Fri Sep 14 17:39:02 UTC 2018

> So, in principle, we could define a bunch of native entry points in
> the VM, one per shape, which take a bunch of long and doubles and call
> an underlying function with those arguments. For instance, let's
> consider the case of a native function which is modelled in Java as:
> 
> int m(Pointer<Foo>, double)
> 
> To call this native function we have to first turn the Java arguments
> into a (long, double) pair. Then we need to call a native adapter that
> looks like the following:
> 
> jlong NI_invokeNative_J_JD(JNIEnv *env, jobject _unused, jlong addr,
> jlong arg0, jdouble arg1) {
>     return ((jlong (*)(jlong, jdouble))addr)(arg0, arg1);
> }
> 
> And this will take care of calling the native function and returning
> the value back. This is, admittedly, a very simple solution; of course
> there are limitations: we have to define a bunch of specialized native
> entry point (and Java entry points, for callbacks). But here we can
> play a trick: most of moderns ABI pass arguments in registers; for
> instance System V ABI [5] uses up to 6 (!!) integer registers and 7
> (!!) MMXr registers for FP values - this gives us a total of 13
> registers available for argument passing. Which covers quite a lot of
> cases. Now, if we have a call where _all_ arguments are passed in
> registers, then the order in which these arguments are declared in the
> adapter doesn't matter!
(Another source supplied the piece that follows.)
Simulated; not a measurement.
{"formula": "Y2Ni5Zn5", "space_group": "Pmmm", "property": "plasma frequency and Fermi velocity", "method": {"name": "r²SCAN", "program": "The DFT code and BoltzTraP2 26.3.1", "known_error": "In our tests on 28 metals, its plasma frequencies missed the measured ones by 13% in the median and were mostly too high, most of all in the magnets Fe and FeSn, at 1.7 and 2.6 times the measured."}, "notes": ["BoltzTraP2 interpolated the bands from 1368 irreducible k-points. The sums over the Fermi surface are at 300 K, without spin–orbit coupling. The plasma frequency is Drude's, unscreened. All electrons are taken to have one mean free path λ, which isn't calculated. Correlations that make electrons heavier are left out."], "values": {"plasma_frequency_eV": 4.64, "rms_fermi_velocity_1e5_m_per_s": 4.78, "resistivity_times_mean_free_path_1e-16_ohm_m2": 11.7, "lowest_plasma_frequency_eV": 3.24, "highest_plasma_frequency_eV": 6.57, "resistivity_times_mean_free_path_along_best_axis_1e-16_ohm_m2": 6.47, "resistivity_times_mean_free_path_along_worst_axis_1e-16_ohm_m2": 20.1}, "structure": {"cell": {"a": 3.903, "b": 5.121, "c": 8.831}, "sites": [["Y", "1a", 0, 0, 0], ["Y", "1g", 0, 0.5, 0.5], ["Ni", "1d", 0.5, 0, 0.5], ["Ni", "4v", 0.5, 0.2473, 0.2517], ["Zn", "1f", 0.5, 0.5, 0], ["Zn", "2q", 0, 0, 0.3335], ["Zn", "2r", 0, 0.5, 0.1764]], "relaxed_in": "r²SCAN", "starting_structure": "a calculated one from the Alexandria database"}, "ground_state": {"method": "r²SCAN", "program": "dft", "energy_above_hull_meV_per_atom": 36, "magnetic_order": "none"}, "notes_on_the_results": {"notes": ["The plasma frequency is 6.57 eV along a, 3.31 along c and 3.24 along b, with a root mean square of 4.64. On their own k-mesh, these sums have 0.53 states per eV and atom at the Fermi level.", "The resistivity times λ is 6.47 × 10⁻¹⁶ Ω m² along a, 19.5 along b and 20.1 along c, with a harmonic mean of 11.7.", "The remaining notes are on the crystal's structure and ground state.", "Another structure of this formula, one built by analogy with a form of Dy₂Ni₅Zn₅, in space group Pmmm too but with its atoms arranged differently, lies 35 meV per atom below the crystal."]}, "run_times": {"this_property": ["r²SCAN single point with band energies, 8 runs (12 atoms, 252 k-points): from 12 s (bands at 90 k-points) to 64 s (bands at 684 k-points) on 16 vCPUs (Intel Xeon), summing to 4.2 min.", "BoltzTraP2, band interpolation and Boltzmann transport, 4 runs (12 atoms, 9 bands): from 4 s (90 irreducible k-points) to 11 s (1,368 irreducible k-points) on 4 vCPUs (AMD EPYC), summing to 24 s.", "Together these used 68 vCPU-minutes."]}}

That is, since FP-values will always be passed
> in different register from integral values, we can just define entry
> points which look like these:
> 
> invokeNative_V_DDDDD
> invokeNative_V_JDDDD
> invokeNative_V_JJDDD
> invokeNative_V_JJJDD
> invokeNative_V_JJJJD
> invokeNative_V_JJJJJ
> 
> That is, for a given arity (5 in this case), we can just put all long
> arguments in front, and the double arguments after that. That is, we
> don't need to generate all possible permutations of J/D in all
> positions - as the adapter will always do the same thing (read: load
> from same registers) for all equivalent combinations. This keeps the
> number of entry points in check -  and it also poses some challenges
> to the Java logic in charge of marshalling/unmarshalling, as there's
> an extra permutation step involved (although that is not something
> super-hard to address).

I'm wondering if the 5 native end points for an arity of 5 are enough. 
Don't you also need 5 for when the function returns a long and 5 more 
for when the function returns a double?

I have a suggestion to bypass having to write out all the permutations 
though. What if, on the Java side, whenever there is a method that has a 
shape that can be optimized in this way (which is ABI dependent), spin 
and load a class which defines a single static native method with the 
needed signature, and annotate it. Then, in NativeLookup::lookup, detect 
this annotation, and instead of trying to look up the symbol in a loaded 
library generate a forwarding stub and link the native method to that 
instead. Then you can take a MethodHandle to the native method in the 
anonymous class and use that in the backing implementation.

I'm not sure if it's all that easy though, what do you think?

Jorn